The issue, exercise or sale of securities in the offering are subject to
specific legal or regulatory restrictions in certain jurisdictions. The Company
and SEB Enskilda Corporate Finance Oy Ab assume no responsibility in the event
there is a violation by any person of such restrictions. 

The information contained herein shall not constitute an offer to sell or the
solicitation of an offer to buy, nor shall there be any sale of the securities
referred to herein in any jurisdiction in which such offer, solicitation or
sale would be unlawful prior to registration, exemption from registration or
qualification under the securities laws of any such jurisdiction. Investors
must neither accept any offer for, nor acquire, any securities to which this
document refers, unless they do so on the basis of the information contained in
the applicable prospectus published or offering circular distributed by the
Company. 

The Company has not authorized any offer to the public of securities in any
Member State of the European Economic Area other than Finland. With respect to
each Member State of the European Economic Area other than Finland and which
has implemented the Prospectus Directive (each, a “Relevant Member State”), no
action has been undertaken or will be undertaken to make an offer to the public
of securities requiring publication of a prospectus in any Relevant Member
State. As a result, the securities may only be offered in Relevant Member
States (a) to any legal entity which is a qualified investor as defined in the
Prospectus Directive; or (b) in any other circumstances falling within Article
3(2) of the Prospectus Directive. For the purposes of this paragraph, the
expression an “offer of securities to the public” means the communication in
any form and by any means of sufficient information on the terms of the offer
and the securities to be offered so as to enable an investor to decide to
exercise, purchase or subscribe the securities, as the same may be varied in
that Member State by any measure implementing the Prospectus Directive in that
Member State and the expression “Prospectus Directive” means Directive
2003/71/EC (and amendments thereto, including the 2010 PD Amending Directive,
to the extent implemented in the Relevant Member State), and includes any
relevant implementing measure in the Relevant Member State and the expression
“2010 PD Amending Directive” means Directive 2010/73/EU. 
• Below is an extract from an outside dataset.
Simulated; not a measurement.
{"formula": "CrCo3As4", "space_group": "Pm", "property": "Bader charges", "method": {"name": "r²SCAN, with Bader's analysis of the density", "program": "our DFT code", "known_error": "In our tests on over 100 crystals, our DFT code's and VASP's mean charges of an element differed by 0.01 e in the median, and by about 0.3 e at most, in perchlorates, where our DFT code's match a calculation with all the electrons."}, "notes": ["Sites are numbered by element in the order of the structure's list, and are given only where an element's atoms differ by 0.05 e or more.", "A Bader charge is not an oxidation state: in a salt it's usually smaller, and in an alloy it also counts how the atoms share the space.", "Our own script averages the atoms' charges, and gives any maximum of the density on a bond between two like atoms of a non-metal or metalloid to those atoms.", "Electrons between the atoms, as in an electride, count as an atom's unless the density has a maximum there.", "The remaining notes are on the crystal's structure and ground state.", "r²SCAN puts the magnetic metals Cr, Fe and Co too low in energy beside many of their compounds, so one that has been made can seem unstable, most of all where that element is among its competing phases.", "r²SCAN can give a metal moments that are too large, or that the real one lacks, and can choose the wrong order."], "caution": "The crystal's structure or ground state is in some doubt; see the notes after the results.", "values": {"mean_charges_e": {"Cr": 0.93, "Co": 0.2, "As": -0.38}, "charges_of_unlike_sites_e": {"Co1": 0.17, "Co2": 0.19, "Co3": 0.25, "As1": -0.35, "As2": -0.31, "As3": -0.42, "As4": -0.46}, "mean_basin_volumes_Å3": {"Cr": 10.3, "Co": 10.9, "As": 17.6}}, "structure": {"cell": {"a": 5.184, "b": 3.559, "c": 6.132, "beta": 90.39}, "sites": [["Cr", "1a", 0, 0, 0], ["Co", "1a", 0.4997, 0, 0.0488], ["Co", "1b", 0.4927, 0.5, 0.5064], ["Co", "1b", 0.9951, 0.5, 0.5642], ["As", "1a", 0.2217, 0, 0.3695], ["As", "1a", 0.7124, 0, 0.6845], ["As", "1b", 0.2974, 0.5, 0.8537], ["As", "1b", 0.7666, 0.5, 0.2041]], "relaxed_in": "r²SCAN", "starting_structure": "a calculated one, made by putting other elements into a structure from the Materials Project or the Crystallography Open Database and relaxing it with the learned potential PET-OMat"}, "ground_state": {"method": "r²SCAN", "program": "our DFT code", "energy_above_hull_meV_per_atom": 55, "magnetic_order": "antiferromagnetic"}, "notes_on_the_results": {"notes": ["The remaining notes are on the crystal's structure and ground state.", "Against the structure on which the magnetic orders were first compared, the lowest one's relaxation strains the crystal by up to 1.9% and shifts atoms by up to 0.07 Å."]}, "run_times": {"this_property": ["Our DFT code, r²SCAN single point with Bader charges (16 atoms, 384 k-points, spin-polarised): 3.7 min on 16 vCPUs (AMD EPYC)."]}}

This communication is directed only at (i) persons who are outside the United
Kingdom or (ii) persons who have professional experience in matters relating to
investments falling within Article 19(5) of the Financial Services and Markets
Act 2000 (Financial Promotion) Order 2005 (the “Order”) and (iii) high net
worth entities, and other persons to whom it may lawfully be communicated,
falling within Article 49(2) of the Order (all such persons together being
referred to as “relevant persons”).  Any investment activity to which this
communication relates will only be available to and will only be engaged with,
relevant persons. Any person who is not a relevant person should not act or
rely on this document or any of its contents.